BY EDITOR
13th February 2016.
It was during the tour when the agency’s Chief Executive Officer, Magdalena Chuwa, was put to task for her failure to ensure fuel offloaded from tankers passed through oil flow meters for accurate measurement.
She was then given four hours in which to explain to the prime minister in writing why the meters stayed idle since 2012 on her orders, considering that the government had coughed up USD1.2 million_(about Sh 2.5 billion) to purchase them.
As a newspaper, we leave the rest to the government, but already the cat is out of the bag.
Thursday’s incident, of course, must have greatly shocked the prime minister after noticing that the oil flow meters had rusted owing to falling to disuse since they were installed about three years ago.Apparently, there are individuals who have been ripping huge profits from the oil business for the non-use of the meters, considering the fact that measuring the amount of imported fuel has all along been done using an unreliable ‘stick’.
The beneficiaries could be oil importers themselves as well as officials at the weights and measures agency. One does not need to be a rocket scientist to understand that oil flow meters, to a large extent, help to reduce cheating in oil measurement, which, in turn, helps to calculate the amount of tax payable to the government.
To put things in perspective, what could be happening to Dar es Salaam Water and Sewerage Corporation (DAWASCO) if its supplied water does not pass through any meters within our homes as we use it? The answer is simple - huge losses in terms of revenue to the corporation.

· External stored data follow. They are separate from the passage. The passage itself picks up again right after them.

Calculated properties

| Crystal | Space group | Case | Theory | Result |
|---|---|---|---|---|
| monoclinic Al3 Be2 Cu5 Y2 | C2/m | - | HSEsol | formation energy -0.38 eV per atom |
| tetragonal Al4 Be4 Ca1 N8 Sr1 | P4/m | - | DD-r²SCANH with spin-orbit coupling | theoretical band gap 4.83 eV |
| monoclinic C4 N8 Sn1 Zn3 | C2 | - | r2SCAN | volume 13.7 Å³ per atom |
| rhombohedral Mo3 O8 Pb2 | R3m | - | r2SCAN | density 7.15 g/cm³; energy above competing phases 23 meV/atom; cohesive energy 5.34 eV/atom |
| trigonal In3 Mg2 Te4 | P-3m1 | - | r²SCAN+rVV10 | density 5.51 g/cm³; energy above competing phases 63 meV/atom; cohesive energy 2.99 eV/atom; states at Fermi level 0.09 per eV per atom |
| Cs3SeS4 | P-1 | - | r²SCAN+rVV10 | shear modulus 6 GPa; Young's modulus 15 GPa |
| Rb2Ba4O5 | P-3m1 | - | r²SCAN+rVV10 | density 5.37 g/cm³; energy above competing phases 25 meV/atom; cohesive energy 4.60 eV/atom |
| BiBS3 | R-3 | - | HSE06 | theoretical least direct gap 1.90 eV; theoretical band gap with spin-orbit coupling 1.30 eV |
| alpha-PdSn2 | - | neutral Pd-site vacancy, Pd-rich | r2SCAN | formation energy 1.51 eV |
| orthorhombic Al2 Ba1 N6 Si2 Sr1 | Pmc21 | - | HSE06 | theoretical band gap 3.78 eV |
| rhombohedral C3 N1 Sc1 Ti3 | R3m | - | r2SCAN | formation energy -1.19 eV per atom |
| monoclinic Mo1 Se1 Te1 | C2/m | - | rev-vdW-DF2 | volume 23.6 Å³ per atom |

r²SCAN run on MgZn5S5Se in P3m1, No. 156, tellurium replacing selenium (Te_Se), 1 in 4 finished: energy of substitution = 1.0 eV
HSE run on CuBSSe in I212121, Si substituting for B, 1 in 10 (remark: doubtful: it includes the strain energy of another functional's geometry) finished: energy of substitution = 1.8 eV
SevenNet-l3i5 (machine-learned potential) run on ZrGeO4 in I41/a, No. 88, rhenium replacing germanium (Re_Ge), 1 in 8 finished: energy of substitution = 1.9 eV
GGA-PBEsol run on hexagonal WC in P-6m2, In substituting for W, 1 in 18 finished: energy of substitution = 5.8 eV
GGA-PBEsol run on Ni5B3 in Fmmm, Pt substituting for Ni (4-fold site), 1 in 20 finished: energy of substitution = 1.3 eV
r²SCAN run on GaSb-I, tellurium replacing gallium (Te_Ga), 1 in 16 (remark: doubtful) finished: energy of substitution = 2.6 eV
r2SCAN+SOC run on ordered Mg0.5Hg0.5Se in P1, No. 1, antimony replacing mercury (Sb_Hg) (site 1 of 2), 1 in 8 (remark: doubtful: it includes the strain energy of another functional's geometry) finished: energy of substitution = 1.4 eV
r2SCAN+SOC run on infinite-layer SrCuO2, tin replacing copper (Sn_Cu), 1 in 8 (remark: doubtful) finished: energy of substitution = -0.8 eV
PET-OMat-S (machine-learned potential) run on YSc5InN7 in R3m, Ti substituting for Sc (site 2 of 5), 1 in 15 finished: energy of substitution = 0.5 eV
r²SCAN run on SnBiSe in P3m1, No. 156, lead replacing bismuth (Pb_Bi) (next to 3 Bi and 3 Se), 1 in 8 (remark: doubtful: it includes the strain energy of another functional's geometry) finished: energy of substitution = 0.1 eV
r2SCAN+SOC run on Mg2Rh3In in P4/mmm, No. 123, aluminum replacing indium (Al_In), 1 in 4 finished: energy of substitution = -1.1 eV
HSE run on CsYZnSe3 in Cmcm, No. 63, bismuth replacing selenium (Bi_Se) (4-fold site), 1 in 18 (remark: doubtful: it includes the strain energy of another functional's geometry) finished: energy of substitution = 3.7 eV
Calculated properties

Within r2SCAN + spin-orbit coupling, Hf3Co6Si2 in Im-3m is found to have a spin part of the magnetisation of 0.35 T. Within r2SCAN + spin-orbit coupling, ScTiCoIr in F-43m, No. 216 is found to have a spin part of the magnetisation of 0.19 T. Within r2SCAN + spin-orbit coupling, Sc5Fe2Cu in I4/mcm, No. 140 is found to have a spin part of the magnetisation of 0.11 T. Within r2SCAN + spin-orbit coupling, Ta2Fe21B6 in Fm-3m is found to have a spin part of the magnetisation of 1.78 T.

Computed values

According to GW (G0W0@PBE), SnSSe (space group P63mc, #186) (+3% biaxial strain in the (0001) plane) has a theoretical minimum direct energy gap of 1.370 eV.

| crystal | space group | functional | result |
|---|---|---|---|
| LaCrFe11 | Imm2 | r2SCAN | ρλ product along the least favorable axis 24.8 ×10⁻¹⁶ Ω m²; charge-current spin polarization Pj 70 % |
| Y2Ni2Al3 | C2/m | r2SCAN | ρλ product along the least favorable axis 21.8 ×10⁻¹⁶ Ω m²; charge-current spin polarization Pj 6 % |
| AgAu5Zn8 | I-4 | r2SCAN | ρλ product along the least favorable axis 16.6 ×10⁻¹⁶ Ω m² |
| Mg3Ga4Al7 | C2/m | r2SCAN | ρλ product along the least favorable axis 23.6 ×10⁻¹⁶ Ω m² |
| BaMg2NiIn | P4/mmm | r2SCAN | ρλ product along the least favorable axis 36.2 ×10⁻¹⁶ Ω m²; charge-current spin polarization Pj 33 % |
| NbMo | Cmmm | r2SCAN | ρλ product along the least favorable axis 7.07 ×10⁻¹⁶ Ω m² |
| Ta2Ru5Rh | Pbam | r2SCAN | ρλ product along the least favorable axis 7.71 ×10⁻¹⁶ Ω m² |
| Au5Ge2Sb2 | C2/m | r2SCAN | ρλ product along the least favorable axis 27.3 ×10⁻¹⁶ Ω m² |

DFT results

## CaYCdAg intermetallic (F$\bar{4}$3m, cubic)
DFT (PBEsol) results
elastic Debye temperature θ$_D$: 234.0 K

## Ac$_2$Lu$_2$Te$_5$S (Cm, monoclinic), -2.4% biaxial strain in the (010) plane
BEEF-vdW results
calculated E$_g$ (direct): 0.825 eV

## SiGe$_4$C (P3m1, trigonal)
HSE06 hybrid DFT results
electronic density of states near the Fermi level (within about 0.2 eV): 0.059 states/eV per atom

## NbMo$_2$ intermetallic (P4/nmm, tetragonal)
r2SCAN meta-GGA results
resistivity ρ at 300 K: 5.9 μΩ-cm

Simulation summary

| Formula | Space group | Method | Magnetic moment [μB/atom] |
|---|---|---|---|
| Pt4MnLa2Sb3 | P-4m2 | DFT-r2SCAN | 0.00 |
| GaAuV | P21/m | DFT-r2SCAN | 0.00 |
| IrNi2Cr | I-4m2 | DFT-r2SCAN | 0.00 |
| FeLiSiO4 | Pc | r2SCAN+U | 0.00 |
| NiMnSb2 | P-3m1 | DFT-r2SCAN | 0.00 |
| CoSc2 | I4/mcm | DFT-r2SCAN | 0.00 |
| Co2Mg2La3 | C2/m | DFT-r2SCAN | 0.00 |
| RuAg3Cl8 | R-3m | r2SCAN+rVV10 | 0.00 |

Simulation summary

According to r2SCAN+U, Co2FePaO6 [R3] has an abs(m_spin) on Co (SOC) of 2.54 μB, an abs(m_spin) on Fe (SOC) of 3.99 μB and a total spin moment (SOC included) of 4.99 μB per formula unit. At the r2SCAN+U level, RbPuF4 [Pnma] shows an abs(m_spin) on Pu (SOC) of 4.23 μB. According to r2SCAN, orthorhombic FeSbTe [Pmn21] has an abs(m_spin) on Fe (SOC) of 1.55 μB. According to r2SCAN, rhombohedral Mg-Hf-Fe compound Mg2HfFe9 [R-3m] has an abs(m_spin) on Mg (SOC) of 0.16 μB, an abs(m_spin) on Hf (SOC) of 0.49 μB and a total spin moment (SOC included) of 21.47 μB per formula unit.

Computed values

Within GGA-PBEsol, the V_Ge^0 defect in RhCaGeSi2 [I4mm] (25-atom supercell, referenced to the pure elements) is found to have a formation enthalpy of 1.98 eV.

Simulation summary

## LiGe₂N₃ in Cmc2₁
a fit to the RPA's screening (on r2SCAN's bands) results
screening wavenumber: 1.39 Å⁻¹

## AgBr₂ in I-4
HSEsol results
magnetic moment: 0.0 μ_B/atom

By all standards, a substantial amount of what should have been tax must have ended up in people’s pockets over all this period of time that the oil flow meters were deliberately decommissioned.
To substantiate this hypothesis, we are told that the agency (WMA) took a different stand by starting working on the metres after they received an SMS alerting them about the PM’s visit to Kurasini Oil Jetty ( KOJ) to inspect the meters.
The question is: Who sent the SMS to the agency? There is no doubt that if the government throws its weight into searching the culprit it will identify them and, probably, their link with the rot.
Thursday’s incident is a wake-up call to the central government about how rampant rot is within our ports. Oil containers have, on several occasions, been finding their way outside the port and depots without the government getting its fair share of tax due, and now the game has turned to imported oil.
As President Dr John Mafuguli reflects on his hundred days in office, he should come up with strategies to plug all tax evasion loopholes everywhere, not only at our ports. Going by his words, Tanzania is a rich nation capable of being a donor country.
The only thing we need is political will to stamp out corruption, judiciously exploit the country’s resources and work hard.